Whatever happened to form follows function? Why are there no rules to rein in the gross excesses of hotel design? Actually, now there are: Mine.

Rule 1: Don’t turn décor into a lethal weapon. This can happen at even the most traditional of establishments. I once stayed at a hotel in London with oh-so-proper furnishings, but there were simply too many heavy pieces in the room. I kept slamming into the canopy bed, bouncing off the antique nightstand, and ricocheting off the TV armoire as I ping-ponged around the room. By check-out, my thigh looked like a Xerox of Starry Night.

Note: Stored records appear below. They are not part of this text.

N 3.711 2.662 7.536
N 8.811 6.255 7.483
H 2.967 10.382 7.474
N 5.474 0.144 7.553
H 8.732 0.884 7.605
H 11.187 8.916 7.608
N 0.959 6.191 7.706
Si 7.428 7.49 7.714
N 8.138 0.096 7.828
Si 4.791 5.75 7.882
Si 2.231 7.385 7.867
N 10.335 8.554 8.019
N 1.193 3.546 8.275
Si 10.277 6.88 8.401
N 3.258 10.443 8.433
Si 10.619 2.415 8.501
N 6.178 6.616 8.522
Si 6.697 0.455 8.707
N 6.376 2.136 8.839
Si 2.889 3.427 8.774
Si 9.291 9.658 8.783
Si 8.696 4.95 8.914
N 7.897 8.588 8.904
N 9.094 3.269 8.985
N 3.942 4.813 9.137
N 2.371 7.853 9.543
Si 2.265 0.795 9.615
N 0.541 1.137 9.562
Si 3.485 9.26 9.63
Si 7.498 3.028 9.842
N 9.798 5.967 9.784
N 7.275 4.74 9.893
N 3.084 2.259 9.993
N 4.979 8.629 10.001
Si 6.639 8.917 10.04
Si 6.424 6.2 10.217
N 7.102 10.531 10.345
N 9.643 10.521 10.316
Si 3.921 5.096 10.824
N 3.427 10.56 10.809
Si 10.527 0.259 10.892
Si 1.962 7.064 11.104
N 7.035 7.59 11.1
N 5.011 6.285 11.247
N 2.295 5.34 11.276
Si 10.027 5.746 11.442
N 7.795 2.462 11.465
Si 8.422 10.336 11.513
Si 3.668 2.449 11.614
N 4.641 3.795 11.6
Si 4.703 7.945 11.617
N 0.963 9.673 11.605
N 10.514 4.114 11.802
N 11.106 7.047 11.762
N 3.034 7.99 12.143
N 4.747 1.269 12.237
N 10.496 1.351 12.271
Si 9.438 2.771 12.286
Si 4.385 10.708 12.263
Si 1.434 4.248 12.375
Si 10.634 8.571 12.426
N 8.957 8.86 12.374
H 5.108 4.007 12.478
N 8.718 6.02 12.509
Si 7.915 7.509 12.548
Si 6.458 1.778 12.558
N 2.22 2.701 12.555
N 5.259 9.278 12.591
Si 2.14 9.358 12.837
N 7.392 0.389 12.9
Si 1.298 1.382 13.166
H 8.563 5.321 13.225
N 2.935 10.831 13.31
H 5.747 9.112 13.465
H 7.902 10.692 13.742
N 6.197 2.88 13.837
N 9.07 3.201 13.926
N 0.858 8.811 13.871
N 1.352 4.836 14.003
N 7.039 7.63 14.04
H 1.028 5.788 14.109
H 6.986 3.365 14.241
H 6.463 6.84 14.304
H 9.873 3.654 14.356
H 8.813 2.423 14.523
H 5.439 2.705 14.48
H 2.196 4.709 14.548
H 0.95 8.179 14.651
O 0.809 1.732 14.757
H 7.606 7.892 14.836
O 2.811 2.372 15.613
C 1.63 2.17 15.69
F 10.469 3.124 16.798
C 0.85 2.394 17.007
F 0.472 1.214 17.523
F 1.599 3.025 17.905

A slab (H28N46Si31), relaxed in r2SCAN+rVV10 with the first 39 atoms held:
105
Lattice="10.7284 0 0 0.5929 10.8538 0 0 0 27.5" pbc="T T F"
H 2.188 4.547 6
H 5.754 2.33 6.18
H 10.494 4.26 6.169
H 3.997 7.335 6.398
H 6.981 8.052 6.418
H 3.483 2.948 6.589
H 6.258 10.457 6.727
H 5.228 4.858 6.786
Si 1.007 4.578 6.898
H 1.956 8.568 7.009
H 10.335 1.802 7.178
N 3.734 6.919 7.282
Si 5.192 1.868 7.478
N 3.711 2.662 7.536
N 8.811 6.255 7.483
H 2.967 10.382 7.474
N 5.474 0.144 7.553
H 8.732 0.884 7.606
H 11.187 8.916 7.608
N 0.959 6.191 7.706
Si 7.428 7.49 7.714
N 8.138 0.096 7.828
Si 4.791 5.75 7.882
Si 2.231 7.385 7.867
N 10.335 8.554 8.019
N 1.193 3.546 8.276
Si 10.277 6.88 8.401
N 3.258 10.443 8.433
Si 10.619 2.415 8.501
N 6.178 6.616 8.522
Si 6.696 0.455 8.708
N 6.376 2.136 8.84
Si 2.89 3.427 8.774
Si 9.291 9.658 8.783
Si 8.696 4.95 8.914
N 7.897 8.588 8.904
N 9.094 3.269 8.985
N 3.942 4.813 9.137
N 2.371 7.853 9.543
Si 2.262 0.795 9.617
N 0.54 1.137 9.561
Si 3.485 9.262 9.629
Si 7.499 3.027 9.84
N 9.796 5.968 9.783
N 7.276 4.74 9.897
N 3.079 2.261 9.997
N 4.979 8.625 9.997
Si 6.638 8.918 10.039
Si 6.423 6.199 10.214
N 7.103 10.531 10.344
N 9.648 10.523 10.317
Si 3.922 5.091 10.825
N 3.428 10.559 10.808
Si 10.532 0.269 10.905
Si 1.964 7.063 11.103
N 7.033 7.589 11.098
N 5.012 6.282 11.248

Rule 2: Don’t make oversized furniture just to be cute (Philippe Starck, this means you). Nobody wants to feel like Edith Ann when trying to look glamorous in the lobby.

Rule 3: Make sure there are plenty of mirrors. It’s really hard to squeeze a full-body reflection into a shaving mirror. But don’t go all Versailles, either, causing guests to think there are more people in the room than there really are.

Rule 4: Don’t turn the elevator into a Bates Motel. A creepy, tight spot is the last place you want to be before retiring for the evening. And, please, no projected videos on the walls and ceiling inside the car. Amusement park rides belong outside.

Rule 5: Keep bathrooms simple. Cascading waterfalls as urinals and fountains for washing hands are downright confusing. Nobody wants to have to figure out which is which after a martini or two.

(Note that anyone caught breaking these rules will be banished to Philip Johnson’s Glass House in New Canaan, Connecticut, to pay for their sins.)